What you are asked to do: At the line with "According to DD-PBE0, NaCuSe", start repeating the data, and continue line by line through the final line, exactly.
+++++
DFT results

Within DFT-HSE06, UAuP2 (I4/mmm) is found to have a density of states within about 0.2 eV of the Fermi level of 0.256 states/eV per atom and a spin polarisation near the Fermi level of 17.53 %.
Within DFT-r2SCAN, NaGaBi (C2/m, monoclinic) is found to have a lattice constant a of 10.61 Å, a lattice constant b of 4.488 Å, a lattice constant c of 7.399 Å, a density of 5.761 g/cm³ and a β of the conventional cell of 99.10 °.
Within DFT-HSE06, Na2LaBiSe4 (P2/m, monoclinic) is found to have a formation energy of -1.4 eV per atom.
Within MACE-MPA-0 (machine-learned potential), Fe5Co2Pd (R3m) is found to have a formation energy of 0.1 eV per atom.
CTe14 (R-3m) was studied in DFT (LDA), where its electron effective mass equals 0.17 electron masses.
Within MS-B86bl, YbNi2As2 (I4/mmm) (+2% biaxial strain in the (100) plane) is found to have a density of states within about 0.2 eV of the Fermi level of 0.483 states/eV per atom, an energy relative to the unstrained cell of 8.238 meV/atom and a mean in-plane stress, positive in tension of 3.865 GPa.
Within DFT-PBEsol, Ti2W2N3 (I4/mmm, tetragonal) is found to have a formation energy of -1.2 eV per atom.
C6N6Se3 (P21/m, monoclinic) was studied in HSE06+D3(BJ), where its calculated smallest direct gap equals 1.152 eV.
When SnSe2 (P-3m1) at ambient pressure is measured, the band gap is 1.05 eV (approximate value). Within HSE06+D3(BJ), 18R-SnSe2 (P = 2 GPa) is found to have a calculated band gap of 1.1 eV.
In experiments on unstrained ZrS3 (P21/m), the hole mass is 0.87 m_e (along b, nano-ARPES). Within r2SCAN+D3(BJ), ZrS3 (Cmcm) (+1% uniaxial strain along [001]) (remark: doubtful) is found to have a hole mass (harmonic mean over directions) of 2.019 m_e.
Hf2Fe2Ir4CoNi3Ga4 (Fmm2, orthorhombic) was studied in BLYP, where its magnetic moment equals 0.4 μB per atom.
Within PET-OMat-S (machine-learned potential), In3Al2GaN5P (Cm, monoclinic) is found to have a volume of 15 Å³ per atom.
Mg2GeS4 (P-3m1, trigonal) was studied in DFT-r2SCAN, where its calculated band gap equals 2.2 eV.
Within DFT-PBEsol, Ag4Au5Pd (P2/m, monoclinic) is found to have a lowest optical phonon at the zone centre (negative if imaginary) of 55.48 cm⁻¹.
BaSrSn4 (P2/m, monoclinic) was studied in DFT-PBEsol, where its formation energy equals -0.6 eV per atom.
V2MoTe6 (C2/m, monoclinic) (uniaxial [100] strain of +1.5%, laterally clamped) was studied in rVV10 (remark: doubtful), where its density of states within about 0.2 eV of the Fermi level equals 0.457 states/eV per atom.
Within DFT-PBEsol, CaLa3Pd2Si2 (P1, triclinic) is found to have a volume of 25 Å³ per atom.
Within MACE-MPA-0 (machine-learned potential), Zr2MnIr2NiAl2 (Fmm2) is found to have a lowest optical phonon at the zone centre (negative if imaginary) of 44.43 cm⁻¹.
SiSn (P-3m1, trigonal) (uniaxial [11-20] strain of +2%, laterally clamped) was studied in DFT-PBEsol, where its energy relative to the unstrained cell equals 3.712 meV/atom and its uniaxial stress, positive in tension equals 2.122 GPa.
FeMn2TiO6 (R3, rhombohedral) was studied in DFT-HSE06, where its calculated band gap equals 0.0 eV.
Rb3SbF6 (R3, rhombohedral) ((0001) plane strained biaxially by +2%) was studied in DFT-HSE06 (remark: doubtful), where its electron effective mass equals 1.95 electron masses.
CrAu4 (I4/m, tetragonal) (parallel spins) was studied in LDA (VWN), where its magnetic moment equals 0.7 μB per atom.
CsAlAsH (P3m1, trigonal) ((0001) plane strained biaxially by +1.6%) was studied in DFT-HSE06, where its electron effective mass equals 0.18 electron masses.
URu3B2 (P6/mmm) was studied in MS-B86bl, where its density of states within about 0.2 eV of the Fermi level equals 0.573 states/eV per atom, its spin polarisation near the Fermi level equals 27.39 % and its largest spin moment on one atom equals 1.533 μB.
anti-K2NiF4-type Ca4Bi2O was studied in r2SCAN+rVV10 (remark: doubtful: it includes the strain energy of another functional's geometry), where its formation energy equals -1.8 eV per atom.
Within r2SCAN+rVV10, α-La2WO6 ((001) plane strained biaxially by -1.5%) (remark: doubtful) is found to have a hole mass (harmonic mean over directions) of 2.456 m_e.
Measurements on unstrained SiO2 (P6222) find a volume of 13.23 Å³/atom (diffraction). high quartz (SiO2) (-0.8% uniaxial deformation along [0001]) was studied in optB88-vdW, where its volume equals 14 Å³ per atom.
CaLaMn4Ge4 (P4/mmm, tetragonal) was studied in HSE03, where its magnetic moment equals 1.7 μB per atom.
Co6PdNi (Pmm2, orthorhombic) was studied in MGGAC, where its density of states within about 0.2 eV of the Fermi level equals 0.724 states/eV per atom, its spin polarisation near the Fermi level equals -63.80 % and its largest spin moment on one atom equals 1.959 μB.
Within DFT (LDA), TaCo (P4/mmm) (on the lattice of TaPd) is found to have a density of states within about 0.2 eV of the Fermi level of 1.285 states/eV per atom, a mean Fermi velocity of 3.903 10⁵ m/s and a largest spin moment on one atom of 0.000 μB.
Within r2SCAN+D3(BJ), C10H12Cl2AgN4O2 (P-1, triclinic) (P = 3 GPa) (remark: doubtful: the average over energy may be far from the value at the Fermi level itself, and can even change the other way) is found to have a density of states within about 0.4 eV of the Fermi level of 0.087 states/eV per atom.
C2F4 (P21/c, monoclinic) (P = 2 GPa) was studied in B1WC, where its calculated band gap equals 6.7 eV.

At the PBEsol+D3(BJ) level, Ag2ZnSnS4 (space group I-42m) shows a formation enthalpy of -0.47 eV per atom.
At the HSE06 level, D019 WCo3 (-3% [0001] uniaxial strain, lateral dimensions fixed) shows a net magnetization of 0.61 μB/atom.
At the PBEsol level, TiRu3 (space group #194) shows a bulk modulus K of 275 GPa.
According to r2SCAN+D3(BJ)-ATM, PtPdSe4 (space group C2/m) (+1.5% biaxial strain in the (100) plane) has a N(E) within ~0.2 eV of E_F of 0.310 states/eV per atom, a ΔE vs. the undeformed cell of 4.726 meV per atom and a half-trace of the in-plane stress tensor (compression negative) of 2.429 GPa.
At the r2SCAN level, BaZn3 (space group #123) shows a N(E) within ~0.2 eV of E_F of 0.545 states/eV per atom, a ħω_p (directional average) of 5.827 eV, a Drude plasma frequency for light polarized in the basal plane of 6.593 eV, a free-carrier plasma energy in the c direction of 3.864 eV, a ⟨ρλ⟩ (orientational average) of 12.09 10⁻¹⁶ Ω m² and an in-plane ρ_0 × λ (⊥ c) of 9.709 10⁻¹⁶ Ω m².
At the SevenNet-0 (machine-learned potential) level, CoPt8 (space group #139) ((001) biaxial strain, ε = +0.75%) shows a lowest optical phonon frequency at Γ (imaginary shown as negative) of 43.72 cm^-1.
At the TASK level, antifluorite K2O (space group Fm-3m) shows a theoretical min. direct gap of 4.877 eV.
According to r2SCAN, ZnCd3S2Te2 (space group Fmm2) has a lowest optical phonon frequency at Γ (imaginary shown as negative) of 46.31 cm^-1.
At the DD-r2SCANH level, zinc-blende AlP (uniaxially strained by -1% along [110]) shows a theoretical VBM–CBM gap of 2.43 eV. In experiments on unstrained AlP (F-43m), the band gap is 2.43 eV.
According to rMS-RPBEl, LiAgCu (space group #156) has a formation enthalpy of 0.02 eV per atom.
At the HSE12 level, Cu2ZrAs2 (space group #164) shows a N(E) within ~0.2 eV of E_F of 0.092 states/eV per atom.
At the HSE06 level, PbGe2Si5 (space group #8) shows a volume of 22.7 Å^3/atom.
According to PBEsol, FeRhCu4 (space group Amm2) has a longitudinal sound speed in the polycrystalline material of 5.225 km/s, a transverse elastic wave velocity in the polycrystal of 2.467 km/s and a Debye temperature Θ_D from the average sound velocity of 362.5 K.
According to SevenNet-0 (machine-learned potential), Sc4Au6CuPd (space group I4mm) (remark: without LO-TO splitting) has a highest Γ-point phonon frequency of 193 cm^-1.
At the PBEsol level, La4In2O (space group #139) shows a N(E) within ~0.2 eV of E_F of 0.871 states/eV per atom, an isotropic shear modulus μ (Hill approximation) of 17.60 GPa, a Young's modulus (Voigt–Reuss–Hill average) of 47.85 GPa, an elastic stiffness constant C11 of 108.9 GPa, an elastic stiffness constant C12 of 38.45 GPa and an elastic stiffness constant C13 of 40.67 GPa.
At the PBEsol level, Cu2HgBrCl2I (space group #1) (+1.6% (001) biaxial strain, out-of-plane dimension fixed) shows a theoretical min. direct gap of 0.271 eV.
At the HSE06 level, CsRbGeBr3Cl (space group #107) shows a highest Gamma-point phonon wavenumber of the calculated cell of 161.1 cm^-1.
At the SevenNet-l3i5 (machine-learned potential) level, kesterite-type Cu2ZnSnS4 shows a volume of 20.4 Å^3/atom. Measurements on it find a volume of 20.02 Å³/atom (293 K, diffraction).
According to B1WC, KTlSe3 (space group #36) has a volume of 28.6 Å^3/atom.
According to DD-PBE0, NaCuSe (space group #63) (P = 2 GPa) has a theoretical min. direct gap of 3.167 eV.
According to LDA, WCu (space group P63/mmc) (on the lattice of NbCu) has a N(E) within ~0.2 eV of E_F of 1.332 states/eV per atom and a ⟨v_F⟩ of 2.519 10⁵ m/s.
At the PET-MAD-S 1.6 (machine-learned potential) level, CdAt2 (space group #122) shows a formation enthalpy of -0.72 eV per atom.
At the GAM level, Mg3Pt6CoNi2 (space group #12) (remark: doubtful: it relaxed to a cell whose proportions differ from the given one's by over 8%) shows a formation enthalpy of -0.33 eV per atom.
According to r2SCAN, NaO3At (space group #161) has a m_h* (harmonic average over directions) of 0.252 m0 and a highest Gamma-point phonon wavenumber of the calculated cell of 709.0 cm^-1.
+++++
Solution to this task:
According to DD-PBE0, NaCuSe (space group #63) (P = 2 GPa) has a theoretical min. direct gap of 3.167 eV.
According to LDA, WCu (space group P63/mmc) (on the lattice of NbCu) has a N(E) within ~0.2 eV of E_F of 1.332 states/eV per atom and a ⟨v_F⟩ of 2.519 10⁵ m/s.
At the PET-MAD-S 1.6 (machine-learned potential) level, CdAt2 (space group #122) shows a formation enthalpy of -0.72 eV per atom.
At the GAM level, Mg3Pt6CoNi2 (space group #12) (remark: doubtful: it relaxed to a cell whose proportions differ from the given one's by over 8%) shows a formation enthalpy of -0.33 eV per atom.
According to r2SCAN, NaO3At (space group #161) has a m_h* (harmonic average over directions) of 0.252 m0 and a highest Gamma-point phonon wavenumber of the calculated cell of 709.0 cm^-1.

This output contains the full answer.